The former No. 3 House Republican also reminded that her GOP colleagues had "recognized the events that day for what they actually were" in the days after the attack, even if members downplay it now.
Ahead of Tuesday's hearing, Republicans who boycotted the select panel said the hearing should focus on the fact that Capitol Police were unprepared for Jan. 6. But because they gave up their ability to participate in the hearing, they couldn't lead the discussion in their preferred direction -- or challenge Democrats' lines of inquiry the way Cheney and Kinzinger picked apart some of their claims.
Officers, while praised for heroism, blast lawmakers for partisan politics
While the officers were praised throughout the hearing for holding the line on Jan. 6, with lawmakers on the panel thanking them for their protection, the officers didn't hold back when describing their disapproval in how partisan politics has muddied the search for the truth.
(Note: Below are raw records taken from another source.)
Relaxed structures: Y2Sc4InN7

One point defect at a time was put into Y2Sc4InN7: Sc vacancy (site 2 of 2); Y vacancy. The perfect cell has 42 atoms. Its lattice was held, and the atoms relaxed.

Y2Sc4InN7 (R-3m), relaxed in r2SCAN+D3(BJ):
{"group": "R-3m", "cell": {"a": 3.278, "c": 55.667}, "sites": [["In", "3a", 0, 0, 0], ["N", "3b", 0, 0, 0.5], ["N", "6c", 0, 0, 0.075], ["N", "6c", 0, 0, 0.2125], ["N", "6c", 0, 0, 0.3574], ["Sc", "6c", 0, 0, 0.1438], ["Sc", "6c", 0, 0, 0.4313], ["Y", "6c", 0, 0, 0.2843]]}

A neutral Sc vacancy (site 2 of 2) in Y2Sc4InN7 (R-3m), 42-atom cell, spin-polarized, relaxed in r2SCAN:
41
Lattice="4.9351 -2.8493 0 4.9351 2.8493 0 1.645 0.9498 18.6275" pbc="T T T"
N 4.935 -0.949 1.355
N 3.291 1.9 1.355
N 6.579 1.899 1.354
Y 1.645 0.95 2.752
Y 4.935 0.95 2.768
Y 8.225 0.95 2.752
N 3.291 0.001 4.192
N 6.579 0.001 4.192
N 4.935 2.848 4.192
Sc 4.936 -0.972 5.512
Sc 8.206 -0.938 5.512
Sc 6.6 1.911 5.513
N 8.226 0.95 6.704
N 1.645 0.95 6.704
N 4.936 0.95 6.774
Sc 3.339 0.028 8.113
Sc 6.533 0.028 8.112
Sc 4.936 2.794 8.112
N 4.936 -1.108 9.223
N 8.088 -0.87 9.223
N 6.718 1.979 9.223
Sc 1.645 0.95 10.59
Sc 8.225 0.95 10.59
N 6.718 -0.08 11.95
N 9.87 0.159 11.95
N 3.152 -0.08 11.95
Sc 4.935 -0.9 13.079
Sc 3.333 1.875 13.079
Sc 6.536 1.874 13.078
N 4.934 0.949 14.404
N 1.644 0.95 14.473
N 8.225 0.949 14.473
Y 3.28 -0.006 15.852
Y 6.59 -0.006 15.852
Y 9.87 0.012 15.852
N 4.935 -0.947 17.283
N 3.292 1.898 17.283
N 6.577 1.898 17.282
In 4.936 0.95 18.621
In 8.224 0.95 18.622
In 6.58 3.798 18.622

A neutral Sc vacancy (site 2 of 2) in Y2Sc4InN7 (R-3m), 42-atom cell, spin-polarized, relaxed in PBEsol (doubtful):
41
Lattice="4.9063 -2.8326 0 4.9063 2.8326 0 1.6354 0.9442 18.4821" pbc="T T T"
N 4.907 -0.944 1.351
N 3.271 1.889 1.351
N 6.541 1.888 1.351
Y 1.636 0.944 2.738
Y 8.177 0.944 2.738
Y 4.907 0.944 2.752
N 3.273 0.001 4.163
N 6.541 0.001 4.163
N 4.907 2.831 4.163
Sc 4.907 -0.964 5.475
Sc 8.16 -0.934 5.475
Sc 6.56 1.899 5.475
N 6.542 -1.888 6.653
N 4.908 0.945 6.718
N 8.178 0.944 6.653
Sc 3.321 0.029 8.053
Sc 6.494 0.029 8.051
Sc 4.907 2.777 8.051
N 4.907 -1.109 9.153
N 8.035 -0.861 9.153
N 6.686 1.972 9.153
Sc 1.636 0.944 10.507
Sc 8.177 0.945 10.507
N 3.126 -0.083 11.858
N 6.684 -0.083 11.857
N 9.812 0.165 11.857
Sc 4.906 -0.893 12.971
Sc 3.315 1.862 12.971
Sc 6.496 1.862 12.97
N 4.905 0.943 14.293
N 6.54 -1.888 14.352
N 8.177 0.943 14.352
Y 3.262 -0.005 15.722
Y 6.548 -0.005 15.722
Y 9.812 0.008 15.722
N 4.906 -0.942 17.137
N 3.272 1.887 17.137
N 6.539 1.887 17.136
In 4.907 0.945 18.478
In 8.176 0.945 18.478
In 6.541 3.776 18.478

A neutral Sc vacancy (site 2 of 2) in Y2Sc4InN7 (R-3m), 42-atom cell, spin-polarized, relaxed in r2SCAN+D3(BJ):
41
Lattice="4.917 -2.8388 0 4.917 2.8388 0 1.639 0.9463 18.5558" pbc="T T T"
N 4.917 -0.946 1.349
N 3.278 1.893 1.349
N 6.555 1.892 1.348
Y 1.639 0.946 2.744
Y 8.195 0.946 2.744
Y 4.917 0.946 2.758
N 3.279 0.001 4.18
N 6.554 0.001 4.18
N 4.917 2.837 4.18
Sc 4.917 -0.969 5.494
Sc 8.176 -0.935 5.494
Sc 6.575 1.904 5.494
N 1.639 0.946 6.685
N 4.917 0.946 6.749
N 8.195 0.946 6.685
Sc 3.326 0.028 8.083
Sc 6.508 0.028 8.082
Sc 4.917 2.783 8.082
N 4.917 -1.099 9.192
N 8.063 -0.87 9.192
N 6.688 1.969 9.192
Sc 6.555 -1.892 10.549
Sc 8.195 0.946 10.549
N 3.146 -0.076 11.899
N 6.688 -0.076 11.899
N 9.834 0.153 11.899
Sc 4.918 -0.896 13.026
Sc 3.322 1.868 13.026
Sc 6.512 1.867 13.025
N 4.917 0.946 14.345
N 1.639 0.947 14.411
N 8.195 0.946 14.411
Y 3.268 -0.006 15.789
Y 6.566 -0.006 15.789
Y 9.834 0.012 15.789
N 4.917 -0.943 17.216
N 3.28 1.891 17.216
N 6.553 1.891 17.215
In 4.918 0.947 18.549
In 1.639 0.945 18.551
In 8.194 0.947 18.551

A neutral Y vacancy in Y2Sc4InN7 (R-3m), 42-atom cell, spin-polarized, relaxed in r2SCAN:
41
Lattice="4.9351 -2.8493 0 4.9351 2.8493 0 1.645 0.9498 18.6275" pbc="T T T"
In 3.322 0.019 0.015
In 6.545 0.022 0.013
In 4.936 2.808 0.013
N 6.669 1.951 1.249
N 4.94 -1.054 1.25
N 8.137 -0.894 1.25
Y 1.645 0.948 2.804
Y 8.224 0.951 2.804
N 3.167 -0.071 4.311
N 6.703 -0.071 4.311
N 9.87 0.142 4.311
Sc 4.935 -0.9 5.42
Sc 3.334 1.875 5.42
Sc 6.537 1.875 5.421
N 1.645 0.949 6.839
N 4.935 0.95 6.787
N 8.225 0.95 6.839
Sc 3.278 -0.007 8.004
Sc 6.592 -0.007 8.004
Sc 9.87 0.014 8.004
N 4.935 -0.947 9.341
N 3.292 1.898 9.341
N 6.578 1.898 9.341
Sc 1.645 0.949 10.577
Sc 4.935 0.95 10.57
Sc 8.225 0.95 10.577
N 3.289 -0.001 11.873
N 6.581 -0.001 11.873
N 9.87 0.001 11.873
Sc 4.935 -0.949 13.138
Sc 3.29 1.899 13.138
Sc 6.579 1.899 13.141
N 1.645 0.948 14.421
N 4.936 0.951 14.419
N 8.224 0.95 14.421
Y 3.296 0.004 15.875
Y 6.58 -0.007 15.877
Y 9.864 0.003 15.877
N 4.935 -0.951 17.224
N 8.224 -0.949 17.224
N 6.581 1.9 17.301

A neutral Y vacancy in Y2Sc4InN7 (R-3m), 42-atom cell, spin-polarized, relaxed in PBEsol:
41
Lattice="4.9063 -2.8326 0 4.9063 2.8326 0 1.6354 0.9442 18.4821" pbc="T T T"
In 3.305 0.02 0.029
In 6.507 0.02 0.03
In 4.907 2.792 0.03
N 4.906 -1.043 1.257
N 8.092 -0.895 1.257
N 6.628 1.938 1.258
Y 1.636 0.944 2.766
Y 8.177 0.944 2.766
N 3.149 -0.07 4.283
N 6.664 -0.07 4.283
N 9.813 0.141 4.283
Sc 4.906 -0.895 5.382
Sc 3.314 1.864 5.382
Sc 6.499 1.864 5.382
N 4.906 0.944 6.733
N 1.635 0.944 6.781
N 8.177 0.944 6.781
Sc 3.259 -0.007 7.943
Sc 6.553 -0.007 7.943
Sc 9.812 0.013 7.943
N 4.907 -0.941 9.263
N 3.273 1.887 9.263
N 6.539 1.887 9.263
Sc 1.635 0.944 10.493
Sc 4.906 0.944 10.486
Sc 8.177 0.944 10.493
N 3.27 -0.001 11.775
N 6.543 -0.001 11.775
N 9.813 0.001 11.775
Sc 4.906 -0.944 13.034
Sc 3.271 1.888 13.034
Sc 6.541 1.888 13.036
N 1.635 0.943 14.299
N 4.908 0.945 14.299
N 8.176 0.945 14.299
Y 3.276 0.003 15.755
Y 6.542 -0.006 15.756
Y 9.808 0.003 15.756
N 4.906 -0.944 17.079
N 3.27 1.888 17.079
N 6.542 1.889 17.153

A neutral Y vacancy in Y2Sc4InN7 (R-3m), 42-atom cell, spin-polarized, relaxed in r2SCAN+D3(BJ):
41
Lattice="4.917 -2.8388 0 4.917 2.8388 0 1.639 0.9463 18.5558" pbc="T T T"
In 3.312 0.019 0.016
In 6.522 0.02 0.016
In 4.917 2.799 0.016
N 4.918 -1.041 1.25
N 8.114 -0.898 1.25
N 6.638 1.94 1.25
Y 1.639 0.946 2.791
Y 8.195 0.947 2.791
N 3.16 -0.068 4.294
N 6.674 -0.068 4.294
N 9.834 0.136 4.294
Sc 4.917 -0.896 5.4
Sc 3.321 1.867 5.4
Sc 6.513 1.868 5.401
N 1.639 0.946 6.81
N 4.917 0.946 6.762
N 8.195 0.946 6.81
Sc 3.267 -0.007 7.974
Sc 6.567 -0.007 7.974
Sc 9.834 0.013 7.974
N 4.917 -0.944 9.303
N 3.28 1.891 9.303
N 6.554 1.891 9.303
Sc 1.639 0.946 10.535
Sc 4.917 0.946 10.529
Sc 8.195 0.946 10.535
N 3.277 0 11.825
N 6.557 -0.001 11.825
N 9.834 0.001 11.825
Sc 4.917 -0.946 13.086
Sc 3.278 1.892 13.086
Sc 6.555 1.892 13.088
N 1.639 0.945 14.363
N 4.918 0.947 14.362
N 8.193 0.947 14.363
Y 3.283 0.003 15.814
Y 6.556 -0.006 15.815
Y 9.828 0.003 15.815
N 4.917 -0.946 17.164
N 3.278 1.892 17.164
N 6.556 1.893 17.23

Fanone, the Metropolitan Police Department officer who was dragged down the Capitol steps, beaten with a flagpole, tased repeatedly and taunted with chants of "kill him with his own gun," called out lawmakers on Tuesday who have blocked efforts for an investigation.
"The indifference shown to my colleagues is disgraceful," he said, slamming his fist on the witness table. "I feel like I went to hell and back to protect them and the people in this room, but too many are now telling me that hell doesn't exist or that hell actually wasn't that bad."
"Nothing -- truly nothing -- has prepared me to address those elected members of our government who continue to deny the events of that day, and in doing so betray their oath of office," he added.
Gonell said of the former president downplaying the day, "It's insulting, it's demoralizing because everything that we did was to prevent everyone in the Capitol from getting hurt."
Dunn said that the investigation is innately political because of the landscape surrounding the attack, but that it shouldn't stop lawmakers from seeking the truth.
"It's not a secret that it was political. They literally were there to stop the steal. So when people say it shouldn't be political, it is. It was and it is. There's no getting around that," he said.
"Liz Cheney and Adam Kinzinger are being lauded as courageous heroes and while I agree with that notion, why? Because they told the truth? Why is telling the truth hard?" he asked. "I guess in this America, it is."